Churchill made this statement in 1951. Since then the world has suffered through two more years of the “cold war,” with the threat of destruction by atom and hydrogen bombs hanging almost constantly over the nations. Nor is there any indication that this situation will improve. The slight ray of hope engendered by Russia’s Spring “peace” offensive has already subsided. Actually, of course, most people were as fearful of this sort of “peace” as they have been of war.

Churchill, assisted by the French government, by the pope, and by Mr. Stevenson, the defeated candidate for the presidency of the United States, encouraged a top-level conference with Russia with the thought of at least keeping alive the hope of peace. At the same time, negotiations for an armistice in Korea broke down; strife between the British and the Egyptians flared up in the Suez Canal Zone; and the communists increased their threat against Indo-China.

Regardless of how optimistic we may try to be, there is little brightness in the outlook from the human standpoint. The prophetic “increase of knowledge” (Dan. 12:4) manifested in all fields of human endeavor has put within reach of the world unimaginable prosperity, but instead of enjoying these blessings in peace, the nations are living under the shadow of atom bombs, while the natural resources of the earth provided by God for the feeding and clothing of mankind are being wantonly diverted into munitions of war.

Science has made possible an abundant life for all, but at the same time has provided the potential to destroy all life. While millions are enjoying material blessings made available by science, complete happiness is not possible when on nearly every street corner one is confronted by air-raid shelter signs.

The ominous threat to humanity posed by scientific developments heads up in the atom bomb. The reason that the ability to utilize atomic energy carries such dreadful possibilities is quite clearly stated by Thomas E. Murray, of the Atomic Energy Commission. We quote:

“Atomic bombs are only dangerous because some atomic men cannot be trusted. Science cannot save men from themselves, any more than society can. Rather, it is individual men who must save society and save themselves. If men will not live by virtue, they may have to die by power! The crisis we face today comes from the greed of men and their will to power regardless of conscience. The responsibility for the crisis is man’s refusal to submit his behavior to reason and to reason’s God.”

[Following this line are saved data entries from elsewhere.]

First-principles data

We ran r2SCAN meta-GGA on SmIr$_{2}$B$_{2}$ [Fddd, #70] and found that its formation enthalpy is -0.85 eV per atom.
We ran PBEsol Born-Oppenheimer dynamics on Si displaced from its lattice site in Si strained by +2% and found that its threshold displacement energy is 8.02 eV.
{"compound": "eta carbide (Fe2C)", "system": "(110) slab, top layer Fe, then Fe and 2 C", "method": "r²SCAN", "surface energy per unit area [J/m²]": 2.01}
{"compound": "GeO2", "space_group": "Pna21", "system": "(010) surface, ending in O over Ge, O and O", "method": "r²SCAN", "surface energy per unit area [J/m²]": 1.66}
{"compound": "CoMoW2B3", "space_group": "Cmcm", "system": "(130) slab, top layer 2 B, then W2B", "method": "r²SCAN", "surface energy per unit area [J/m²]": 3.15}
{"compound": "CaCu4Al8", "space_group": "I4/mmm", "system": "(110) surface, ending in half a plane of CaCu2 over 2 Al", "method": "r²SCAN", "surface energy per unit area [J/m²]": 1.34}
{"compound": "V2Se9", "space_group": "C2/c", "system": "(010) slab, top layer 3 Se, then 2 Se", "method": "r²SCAN+rVV10", "surface energy per unit area [J/m²]": 0.16}
{"compound": "PdSe", "space_group": "P42/m", "system": "(121) slab, top layer Se, then Se and Pd", "method": "r²SCAN", "surface energy per unit area [J/m²]": 0.73}
{"compound": "Al2SrSiS6", "space_group": "C2/c", "system": "(021) slab, top layer Al, then AlS4", "method": "r²SCAN+rVV10", "surface energy per unit area [J/m²]": 0.43}
{"compound": "C24H28Nd2O26", "space_group": "P-1", "system": "(001) slab, top layer O, then H and HO", "method": "r²SCAN+rVV10", "surface energy per unit area [J/m²]": 0.47}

YCoO2S (No. 25), at 4.5 GPa | rev-vdW-DF2 | density of states within about 0.4 eV of the Fermi level 0.484 states/eV per atom
Fe4Co3Pd (P4/mmm), P4/mmm order with 33% unlike pairs | DFT (LDA) (remark: doubtful) | density of states within about 0.4 eV of the Fermi level 1.149 states/eV per atom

Calculated properties

Task: estimate the rVV10 result for V2HfWS8 (Pmm2).
Answer: V/N 19.2 Å³/atom

Task: estimate the PET-OMat-S+D3(BJ) (machine-learned potential) result for AlB<sub>4</sub>N<sub>5</sub> (Imm2) ((001)-plane biaxial strain: -1%).
Answer: V/N 6.6 Å³/atom

Task: estimate the r2SCAN result for In<sub>2</sub>AlP<sub>2</sub>As (Cm).
Answer: crystallographic density D<sub>x</sub> 4.405 g/cm³, avg. NN distance r<sub>NN</sub> 2.465 Å, a-axis lattice constant 21.39 Å, unit-cell edge length b 4.122 Å, lattice parameter c 7.137 Å and ∠(a, c) of the conventional cell 109.4 °

Q: What does r2SCAN give for CaLa<sub>2</sub>ZrO<sub>6</sub> (R3)?
A: The calculated band gap is 4.97 eV.

Q: What does HSE06 give for TaPd<sub>2</sub> (Immm)?
A: The calculated band gap is 0.00 eV.

Q: What does HSE06 give for AgBiF4 (P4/mmm)?
A: The calculated direct band gap is 3.860 eV.

Task: estimate the PBEsol result for Ti<sub>2</sub>AlC (R-3m) ((11-20)-plane biaxial strain: -1.5%).
Answer: wavenumber of the lowest-lying optical phonon at the Brillouin zone centre (negative if imaginary) 187.0 1/cm

Task: estimate the r2SCAN result for YTeF (Cmcm).
Answer: directionally averaged hole effective mass (harmonic mean) 0.453 mₑ, VRH shear modulus G 25.21 GPa, E<sub>Hill</sub> 64.75 GPa, highest phonon frequency at q = 0 for the cell used in the calculation 428.8 1/cm, Poisson's ratio (Hill) 0.284 and polycrystalline longitudinal sound velocity 3.994 km s⁻¹

Q: What does HSEsol give for MnCuGa (P63/mmc) (+2.4% biaxial strain in the (11-20) plane)?
A: The magnetization M is 1.34 Bohr magnetons per atom.

Task: estimate the HISS result for CoMn<sub>2</sub>Ni (P4/mmm) (same cell size and shape as CoPt<sub>2</sub>Ni) (remark: doubtful: a control may not isolate what it is meant to, or may not be quite as described).
Answer: wavenumber of the lowest-lying optical phonon at the Brillouin zone centre (negative if imaginary) 172.6 1/cm

Task: estimate the PBEsol result for BeZn<sub>3</sub>S<sub>4</sub> (R3m) (+2.4% [1-100] uniaxial strain, lateral dimensions fixed) (remark: without LO-TO splitting).
Answer: highest optical phonon frequency at Γ 583 1/cm

Q: What does vdW-DF-C09 give for KLuPo<sub>2</sub> (P6<sub>3</sub>/mmc)?
A: The V/N is 35.7 Å³/atom.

Well said! A world without God must sooner or later perish, even though there were no atom bombs. In the past, civilizations have perished because they were built on selfish and godless foundations. The difference now made by the atom bomb is that—so far as human wisdom can discern—the human race itself will perish with civilization.

Mr. Murray says, “It is individual men who must save society and save themselves”—but this presents no hope, for men cannot save themselves; only God can do this. Herein lies the reasonableness and the potency of God’s provision for the solution of all the problems which have been created by human selfishness.

Yes, selfishness, not the atom bomb, is the real threat to lasting security and peace. Selfishness means following the desires and inclinations of self without due consideration to the convenience and happiness of others. The principle of selfishness became operative in human affairs when our first parents transgressed God’s law. They chose to ignore their Creator’s will, and to be guided instead by their own desires.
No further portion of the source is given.